» **Instructions to follow**: Below are records to be output exactly, every one of them.

(Beginning of Input for this task)

Simulation summary

SnMn$_{3}$N (R$\bar{3}$m)
functional: DFT-r2SCAN
remark: doubtful: it includes the strain energy of another functional's geometry
formation energy per atom: -0.32 eV/atom

PbIr$_{3}$ (Pm$\bar{3}$m)
functional: rev-vdW-DF2
calculated bandgap energy: 0.00 eV

SnNiRhMn (F$\bar{4}$3m), under an applied pressure of 10 GPa
functional: DFT-PBEsol
net magnetic moment μ: 1.03 μB per atom
measured: SnNiRhMn (L2_1 Heusler, Fm-3m) at ambient pressure: saturation moment per atom 1.01 μB

WMoSTe3 (Pmc21)
functional: HSE06@PBE
remark: doubtful: the step to a band edge, which was taken from another method's bands, may not hold here
calculated bandgap energy: 1.01 eV

cubic SnSrO$_{3}$
functional: DFT-r2SCAN
structural energy difference relative to the I4/mcm form: 26.74 meV/atom

wolframite-type TaGaO$_{4}$
functional: DFT-PBEsol
volumetric mass density: 8.183 g/cm^3
mean NN distance: 1.933 angstrom
unit cell dimension a: 4.600 angstrom
b: 5.582 angstrom
cell length c: 4.973 angstrom
β angle of the conventional unit cell: 90.49 deg
measured: a = 4.592, b = 5.569, c = 4.965 Å (powder, Rietveld refinement, on the paper's own axes)

VZr$_{2}$N$_{3}$ (C2/m), +1% isotropic strain within the (001) plane
functional: DFT-PBEsol
mean density of states in a window of roughly ±0.4 eV centred on E$_{F}$: 0.458 states/eV per atom
maximum local spin moment: 1.429 Bohr magnetons
energy difference ΔE with respect to the unstrained lattice: 3.692 meV/atom
direction-averaged in-plane stress σ$_{ip}$ (positive for tension): 5.576 GPa

W4AlS8 (F-43m)
functional: WC
remark: doubtful: it includes the strain energy of another functional's geometry
formation energy per atom: -0.84 eV/atom

Ge$_{3}$Si$_{3}$N$_{8}$ (R$\bar{3}$m)
functional: DFT-PBEsol
cell volume per atom: 9.1 A^3/atom

Al$_{3}$InP$_{2}$As$_{2}$ (R3m), under an applied pressure of 4 GPa
functional: PBE+D3
m$_{h}$* (harmonic average over directions): 0.295 m_0

MgCdW2O8 (P2), +3.6% uniaxial strain along [001], other dimensions held
functional: PET-MAD-S 1.6+D3(BJ) (machine-learned potential)
energy difference ΔE with respect to the unstrained lattice: 11.74 meV/atom
axial stress under uniaxial loading (tensile positive): 8.689 GPa

BiInCu$_{3}$Pd (P$\bar{6}$m2)
functional: DFT-r2SCAN
volumetric mass density: 10.06 g/cm^3
mean NN distance: 2.602 angstrom
unit cell dimension a: 4.581 angstrom
cell length c: 5.639 angstrom
mean distance between the palladium site and the 11 closest atoms: 2.832 angstrom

Computed values

* orthorhombic ordered ZnS₀.₅Se₀.₅(010) surface (#26), 13.4 Å film: GGA-PBEsol ionization potential 5.64 eV
* zinc-blende GaP(110) surface (#216), 5.8 Å film: GGA-PBEsol ionization potential 5.38 eV [experiment: ionisation energy = 6.01 eV ((110) face)]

Simulation summary

La2Ru7B8 in P42/m by r²SCAN -> average volume per atom 12.4 Å³ per atom
Zr2AlSi in P21/m by r²SCAN -> Zr 4d partial density of states at the Fermi level per eV per Zr atom 0.77, Al 3p partial density of states at the Fermi level per eV per Al atom 0.12, Si 3p partial density of states at the Fermi level per eV per Si atom 0.061
A15 Nb₃Os by r²SCAN -> Nb 4d partial density of states at the Fermi level per eV per Nb atom 0.62, Os 5d partial density of states at the Fermi level per eV per Os atom 0.38
Ba₁₂Au₆N in R-3 by r²SCAN -> Ba 5d partial density of states at the Fermi level per eV per Ba atom 0.77, Au 5d partial density of states at the Fermi level per eV per Au atom 0.026, N 2p partial density of states at the Fermi level per eV per N atom 0.093
Sr₂ScSnO₆ in Fm-3m by r²SCAN -> computed band gap in the semiconducting spin channel 5.38 eV
MgIr₂Ge in Fm-3m by r²SCAN -> average Bader volume per Mg atom 4.5 Å³, average Bader volume per Ir atom 20.0 Å³, average Bader volume per Ge atom 11.9 Å³
Rb3Mn2Cl7 in I4/mmm by r2SCAN+U+rVV10 -> magnetic moment 0.00 Bohr magnetons per atom
NaCaTmBr6 in P-31c by r2SCAN+rVV10 -> heat of formation -2.11 eV/atom
Ni₄AuIn in F-43m by r²SCAN -> EFG tensor eigenvalue V_zz for Ni -1.23 ×10²¹ V/m², asymmetry parameter of the electric field gradient at Ni 0.00, size of the Ni NMR quadrupolar coupling C_Q 4.82 MHz, highest zero-field quadrupole resonance frequency of the Ni nuclei 2.41 MHz, EFG tensor eigenvalue V_zz for Au 0.00 ×10²¹ V/m², EFG tensor eigenvalue V_zz for In 0.00 ×10²¹ V/m²
SnH5C2PO3 in Cc by r2SCAN+rVV10 -> effective electron mass at 22° to the [10−1] direction 0.83 m₀, effective electron mass at 3° to the [101] direction 1.0 m₀, electron effective mass along b 45 m₀
Na2LiAgI4 in Pmn21 by r2SCAN+rVV10 -> occupation n_4d per Ag atom 10, centroid of the occupied Ag 4d PDOS (E_VBM = 0) -2.11 eV, occupation n_5p per I atom 5.7, centroid of the occupied I 5p PDOS (E_VBM = 0) -1.29 eV
GdFe4B in P6/mmm by r²SCAN -> ratio of absorption cross-section to particle volume for a small sphere suspended in water at wavelengths of 400 to 700 nm 14 μm²/μm³, ratio of absorption cross-section to particle volume for a small sphere suspended in water at wavelengths of 700 to 1350 nm 4.7 μm²/μm³
Cu₂TaS₄ in P-42m by r2SCAN+rVV10 -> plasma frequency 1.54 eV, RMS Fermi velocity 2.19 ×10⁵ m/s, ρ_0 × λ 48.6 ×10⁻¹⁶ Ω m², lowest Drude plasma frequency 1.43 eV, maximum plasma energy ħω_p 1.59 eV, ρλ product along the best axis 47.7 ×10⁻¹⁶ Ω m²
Sc₂RhGa in Fm-3m by r²SCAN -> heat of formation -0.82 eV/atom
Cu₃(SeO₃)₂Br₂ in C2/m by r2SCAN+rVV10 -> electron effective mass along b 0.66 m₀, electron eff. mass (15° off the (100) normal) 5.0 m₀, effective electron mass at 15° to the c direction 7.0 m₀
NiPt9Cu2 in P4/mmm by r²SCAN -> heat of formation -0.12 eV/atom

(End of Input for this task)

» **Problem solution**:
Simulation summary

SnMn$_{3}$N (R$\bar{3}$m)
functional: DFT-r2SCAN
remark: doubtful: it includes the strain energy of another functional's geometry
formation energy per atom: -0.32 eV/atom

PbIr$_{3}$ (Pm$\bar{3}$m)
functional: rev-vdW-DF2
calculated bandgap energy: 0.00 eV

SnNiRhMn (F$\bar{4}$3m), under an applied pressure of 10 GPa
functional: DFT-PBEsol
net magnetic moment μ: 1.03 μB per atom
measured: SnNiRhMn (L2_1 Heusler, Fm-3m) at ambient pressure: saturation moment per atom 1.01 μB

WMoSTe3 (Pmc21)
functional: HSE06@PBE
remark: doubtful: the step to a band edge, which was taken from another method's bands, may not hold here
calculated bandgap energy: 1.01 eV

cubic SnSrO$_{3}$
functional: DFT-r2SCAN
structural energy difference relative to the I4/mcm form: 26.74 meV/atom

wolframite-type TaGaO$_{4}$
functional: DFT-PBEsol
volumetric mass density: 8.183 g/cm^3
mean NN distance: 1.933 angstrom
unit cell dimension a: 4.600 angstrom
b: 5.582 angstrom
cell length c: 4.973 angstrom
β angle of the conventional unit cell: 90.49 deg
measured: a = 4.592, b = 5.569, c = 4.965 Å (powder, Rietveld refinement, on the paper's own axes)

VZr$_{2}$N$_{3}$ (C2/m), +1% isotropic strain within the (001) plane
functional: DFT-PBEsol
mean density of states in a window of roughly ±0.4 eV centred on E$_{F}$: 0.458 states/eV per atom
maximum local spin moment: 1.429 Bohr magnetons
energy difference ΔE with respect to the unstrained lattice: 3.692 meV/atom
direction-averaged in-plane stress σ$_{ip}$ (positive for tension): 5.576 GPa

W4AlS8 (F-43m)
functional: WC
remark: doubtful: it includes the strain energy of another functional's geometry
formation energy per atom: -0.84 eV/atom

Ge$_{3}$Si$_{3}$N$_{8}$ (R$\bar{3}$m)
functional: DFT-PBEsol
cell volume per atom: 9.1 A^3/atom

Al$_{3}$InP$_{2}$As$_{2}$ (R3m), under an applied pressure of 4 GPa
functional: PBE+D3
m$_{h}$* (harmonic average over directions): 0.295 m_0

MgCdW2O8 (P2), +3.6% uniaxial strain along [001], other dimensions held
functional: PET-MAD-S 1.6+D3(BJ) (machine-learned potential)
energy difference ΔE with respect to the unstrained lattice: 11.74 meV/atom
axial stress under uniaxial loading (tensile positive): 8.689 GPa

BiInCu$_{3}$Pd (P$\bar{6}$m2)
functional: DFT-r2SCAN
volumetric mass density: 10.06 g/cm^3
mean NN distance: 2.602 angstrom
unit cell dimension a: 4.581 angstrom
cell length c: 5.639 angstrom
mean distance between the palladium site and the 11 closest atoms: 2.832 angstrom

Computed values

* orthorhombic ordered ZnS₀.₅Se₀.₅(010) surface (#26), 13.4 Å film: GGA-PBEsol ionization potential 5.64 eV
* zinc-blende GaP(110) surface (#216), 5.8 Å film: GGA-PBEsol ionization potential 5.38 eV [experiment: ionisation energy = 6.01 eV ((110) face)]

Simulation summary

La2Ru7B8 in P42/m by r²SCAN -> average volume per atom 12.4 Å³ per atom
Zr2AlSi in P21/m by r²SCAN -> Zr 4d partial density of states at the Fermi level per eV per Zr atom 0.77, Al 3p partial density of states at the Fermi level per eV per Al atom 0.12, Si 3p partial density of states at the Fermi level per eV per Si atom 0.061
A15 Nb₃Os by r²SCAN -> Nb 4d partial density of states at the Fermi level per eV per Nb atom 0.62, Os 5d partial density of states at the Fermi level per eV per Os atom 0.38
Ba₁₂Au₆N in R-3 by r²SCAN -> Ba 5d partial density of states at the Fermi level per eV per Ba atom 0.77, Au 5d partial density of states at the Fermi level per eV per Au atom 0.026, N 2p partial density of states at the Fermi level per eV per N atom 0.093
Sr₂ScSnO₆ in Fm-3m by r²SCAN -> computed band gap in the semiconducting spin channel 5.38 eV
MgIr₂Ge in Fm-3m by r²SCAN -> average Bader volume per Mg atom 4.5 Å³, average Bader volume per Ir atom 20.0 Å³, average Bader volume per Ge atom 11.9 Å³
Rb3Mn2Cl7 in I4/mmm by r2SCAN+U+rVV10 -> magnetic moment 0.00 Bohr magnetons per atom
NaCaTmBr6 in P-31c by r2SCAN+rVV10 -> heat of formation -2.11 eV/atom
Ni₄AuIn in F-43m by r²SCAN -> EFG tensor eigenvalue V_zz for Ni -1.23 ×10²¹ V/m², asymmetry parameter of the electric field gradient at Ni 0.00, size of the Ni NMR quadrupolar coupling C_Q 4.82 MHz, highest zero-field quadrupole resonance frequency of the Ni nuclei 2.41 MHz, EFG tensor eigenvalue V_zz for Au 0.00 ×10²¹ V/m², EFG tensor eigenvalue V_zz for In 0.00 ×10²¹ V/m²
SnH5C2PO3 in Cc by r2SCAN+rVV10 -> effective electron mass at 22° to the [10−1] direction 0.83 m₀, effective electron mass at 3° to the [101] direction 1.0 m₀, electron effective mass along b 45 m₀
Na2LiAgI4 in Pmn21 by r2SCAN+rVV10 -> occupation n_4d per Ag atom 10, centroid of the occupied Ag 4d PDOS (E_VBM = 0) -2.11 eV, occupation n_5p per I atom 5.7, centroid of the occupied I 5p PDOS (E_VBM = 0) -1.29 eV
GdFe4B in P6/mmm by r²SCAN -> ratio of absorption cross-section to particle volume for a small sphere suspended in water at wavelengths of 400 to 700 nm 14 μm²/μm³, ratio of absorption cross-section to particle volume for a small sphere suspended in water at wavelengths of 700 to 1350 nm 4.7 μm²/μm³
Cu₂TaS₄ in P-42m by r2SCAN+rVV10 -> plasma frequency 1.54 eV, RMS Fermi velocity 2.19 ×10⁵ m/s, ρ_0 × λ 48.6 ×10⁻¹⁶ Ω m², lowest Drude plasma frequency 1.43 eV, maximum plasma energy ħω_p 1.59 eV, ρλ product along the best axis 47.7 ×10⁻¹⁶ Ω m²
Sc₂RhGa in Fm-3m by r²SCAN -> heat of formation -0.82 eV/atom
Cu₃(SeO₃)₂Br₂ in C2/m by r2SCAN+rVV10 -> electron effective mass along b 0.66 m₀, electron eff. mass (15° off the (100) normal) 5.0 m₀, effective electron mass at 15° to the c direction 7.0 m₀
NiPt9Cu2 in P4/mmm by r²SCAN -> heat of formation -0.12 eV/atom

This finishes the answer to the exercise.